Thursday, June 19, 2003

Collector's items

Baseball, apple pie, heroes

This story is as American as apple pie.

It begins on Ravogli Avenue in Westwood in the 1950s when Tom Finkelmeier pledged allegiance to the hometown team. Even after his family moved to northwestern Ohio, Tom still tuned the radio to Waite Hoyt and made pilgrimages to Crosley Field, sitting in the stands with his dad and brother, Lou, keeping score on the program with a pencil stub.

The boys just flat loved baseball. And the players. "They were our heroes," Tom says. Johnny Temple. Roy McMillan. Ted Kluszewski. Not to mention heroes on other teams - Ted Williams, Mickey Mantle, Hank Aaron, Willie Mays. Tom and his pals would stop at the corner grocery after school with their allowances to buy RC Cola and slabs of bubble gum, which were incidental to the Topps baseball cards inside the wrappers.

Mint Mickey Mantle

After a while, Tom had thousands of cards. Lou carelessly fastened his cards on the spokes of his bicycle to mimic the sounds of a motorcycle, but Tom put Warren Spahn, Frank Robinson and the others, carefully cataloged, in shoeboxes.

Lucky for him.

A 1952 Mickey Mantle rookie card in pristine condition sells today for $50,000. "I took care of my cards because I loved them, and I was lucky Mom didn't throw them away while I was in Vietnam." He still has his best cards and, better than maybe anybody else on earth, he knows what they're worth.

Not the sentimental value, which is considerable, but what they'd bring on the market. His company, Cornell & Finkelmeier, insures more than $100 million worth of sports memorabilia. In 1981, he wrote the first policy in the industry, and in 1987, he linked up with Travelers Insurance. "You need a giant underwriter, one that's licensed in every state," Tom says.

Ty Cobb's teeth

Boys today may not love baseball the way Tom and Lou did, but big boys surely do love a good investment. And some have made a killing in the sports memorabilia market. Dot-com bite you? You could have bought Ty Cobb's teeth for $5,000 instead and maybe doubled your money. Some of Tom's policyholders have names as famous as the those on the cards. Entertainers. Newsmakers. "People who normally wouldn't give you 30 seconds will call you and talk forever about their collections," Tom says.

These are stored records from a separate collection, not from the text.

Crystal & Symmetry & Case & Method & Remark & Result \\
\hline
gaseous SeBr⁻ & - & singlet, anion of: selenium monobromide & ωB97X-D3(BJ) & - & Hirshfeld charge of the selenium atom -0.66 e; Hirshfeld charge of the bromine atom -0.34 e \\
gas-phase reaction BiCl2(OiPr) → BiCl2 + OiPr & - & - & a collision-limit estimate on ωB97M(2)//PBE0-D3(BJ) & not checked against measurements & log10 of the upper-bound first-order rate constant (s⁻¹) in the high-pressure limit at 200 °C -10.5; log10 of the upper-bound first-order rate constant (s⁻¹) in the high-pressure limit at 300 °C -5.2; log10 of the upper-bound first-order rate constant (s⁻¹) in the high-pressure limit at 400 °C -1.5 \\
perovskite NaTaO3 & - & (001) film at -1% biaxial strain, space group Pnma, pseudocubic axes a ≤ b & PBEsol on r2SCAN+rVV10 geometries & this method missed its lab check & aa component of the electronic dielectric tensor 5.28; bb component of the electronic dielectric tensor 5.28; high-frequency dielectric constant along c 5.29 \\
hydrogenated a-SiC containing 42 atom % H (Si$_{40}$C$_{44}$H$_{60}$ supercell) & - & reaction Si-H + HF → Si-F + H2 of one molecule with one Si-H bond, mean over 3 typical bonds & rev-vdW-DF2 on r2SCAN+rVV10 geometries & barely checked against measurements; the glass is a bond-switching model; probably about 0.2 eV too low, to judge by coupled cluster on molecules & E$_{TS}$ (vs. free gas + empty glass) 1.31 eV; E$_a$ (from the molecule's lowest state next to the bond) 1.62 eV \\
hexagonal CdS (cadmium sulfide) & P6$_3$mc & Cl substituting for S at the I2 intrinsic stacking fault on (0001), charge +1 & r2SCAN & - & Q$_{Bader}$(Cl), site nearest the fault plane -0.67 e; nearest-neighbour distance of Cl at the site closest to the fault plane 2.779 Å; Q$_{Bader}$(Cl), far from the fault -0.67 e; nearest-neighbor distance of Cl far from the fault 2.776 Å \\
gaseous Ta(SH)⁻ & - & quartet, anion of: (sulfanyl)tantalum & ωB97X-D3(BJ) & - & zero-point vibrational energy 0.211 eV \\
gas-phase reaction Si(NEt2)4 + NH3 → Si(NH2)(NEt2)3 + HNEt2 & - & - & ωB97M(2)//PBE0-D3(BJ) & not checked against measurements & reaction enthalpy at 298 K 3.7 kJ/mol \\
an adlayer of CH on Mo(321) & - & 1.11 nm² cell & r2SCAN+rVV10//rev-vdW-DF2 & the surface itself rearranges & average formation energy per adsorbate at a coverage of 9.0 nm⁻², relative to gas-phase CH$_4$ and H$_2$ 0.51 eV; average formation energy per adsorbate at a coverage of 10.8 nm⁻², relative to gas-phase CH$_4$ and H$_2$ 0.52 eV; average formation energy per adsorbate at a coverage of 12.6 nm⁻², relative to gas-phase CH$_4$ and H$_2$ 0.86 eV \\
4-atom Pd nanocluster on the CH$_3$-capped Si(111) surface, one CH$_3$ per top Si atom & - & lowest form found, unreacted with the surface & PBEsol & the same calculation in r2SCAN+rVV10 missed its lab check; may include a change of the surface itself; an atom lies within the surface; includes the cost of raising sunken adatoms to the surface; a much lower form may have been missed; rests on an intact structure that is metastable against reacting with the surface; a cluster reacted with the surface in this method; the flat form isn't level & cluster binding energy per atom vs. separated adatoms on the surface (positive = bound) -1.70 eV; adatom detachment energy (one atom, final state an isolated adatom) -1.54 eV \\
2H-molybdenum ditelluride & P6$_3$/mmc & H dopant on a Te site ($\mathrm{H_{Te}}$) & HSE06 & this method missed its lab check on levels & emission FWHM at room temperature for hole capture in charge state -1 0.19 eV \\
HfO$_2$:(Sc,Nb) in the polar Pca2₁ phase, on 6.25% and 6.25% of cation sites respectively & - & stress-free, one quasi-random Hf28Sc2Nb2O64 cell & HSE06 & not checked against measurements & polycrystalline bulk modulus in the Hill approximation 210 GPa; arithmetic mean of the Voigt and Reuss shear moduli 115 GPa \\
strained Si(001)-2x1:Cl (−3.0% in-plane, negative for compression) & - & reaction Sn (second layer) + Si (top layer) → Sn (top layer) + Si (second layer) (direct exchange between the top two layers; the two bonded atoms swap places directly, with no adatom or vacancy to help), 2.22 nm² cell & r2SCAN+rVV10 & not checked against measurements & E$_{rxn}$ -0.10 eV \\
Rh-for-Mo substitution in amorphous Mo$_2$C & - & mean over sites & PBEsol on r2SCAN geometries & not checked against measurements; a learned potential made the glass; sites were chosen for an easy hop of the host's atom & binding energy of the solute–V_Mo pair at neighbouring sites (positive = bound) 0.22 eV; migration barrier into a neighboring Mo vacancy 0.68 eV; ΔQ relative to Mo self-diffusion (ΔE$_m$ − E$_b$, vacancy mechanism, E$_b$ > 0 for attraction) -0.34 eV \\
amorphous SiO$_2$ surface bearing 4.1 OH groups per nm² & - & bis(2,4-dimethylpentadienyl)ruthenium adsorbed on a full inhibitor layer of (dimethylamino)trimethylsilane (bound by SiMe3(NMe2) + H* → SiC3H9* + C2H7N; 2.8 per nm²), less one molecule per cell,, 1.45 nm² cell & transition-state theory on HSE06-D3(BJ)//r2SCAN+rVV10 & not checked against measurements; one patch of a glass that a learned potential made; the slab has a lower form; with estimated vibrations & Arrhenius E$_a$ for molecular desorption at 250 °C 0.71 eV; common logarithm of k$_{des}$ in s⁻¹ for the molecularly adsorbed species leaving intact at 150 °C 10.5; common logarithm of k$_{des}$ in s⁻¹ for the molecularly adsorbed species leaving intact at 250 °C 12.1 \\
InP (indium phosphide) & - & In vacancy ($\mathrm{V_{In}}$), charge -2, spin 1/2, about C3v symmetry, nucleus: P with 3 In at 2.51 to 2.53 Å, 4.0 Å from the atom with the most spin, mean of 3 alike & HSE06 & - & atomic spin population (Voronoi partitioning) 0.017 electrons; N$_s$↑ − N$_s$↓ in the atom's PAW sphere 0.002 electrons; net p-electron spin within the atom's projector augmented-wave sphere 0.008 electrons \\
gaseous CrF4⁻ & - & quartet, anion of: chromium tetrafluoride & ωB97X-D3(BJ) & - & zero-point vibrational energy 0.199 eV; lowest normal-mode frequency (harmonic) 80 cm^-1; harmonic wavenumber of the highest-frequency mode 671 cm^-1 \\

I've sworn not to mention their names, which if you went to the little town of Wapakoneta you could see on autographed pictures in his office. I am allowed to notice one inscribed "Thanks for insuring my sports collectibles. Theodore Samuel Williams."

A Ted Williams 1954 card just sold for $95,338. So what's the autographed photo worth? "Priceless, of course," Tom says. "At least to me."

The rest of it is just business. "These days no kid could afford to be a real collector," Tom says. "Even if they wanted to, which they probably don't."

The players sell their autographs and charge big money to hit the ball. If the money is not big enough, they will refuse to play in the palaces financed by an increasingly disillusioned public. Tom says greed ruined a great American tradition.

And America's most famous apple pie baker is Martha Stewart.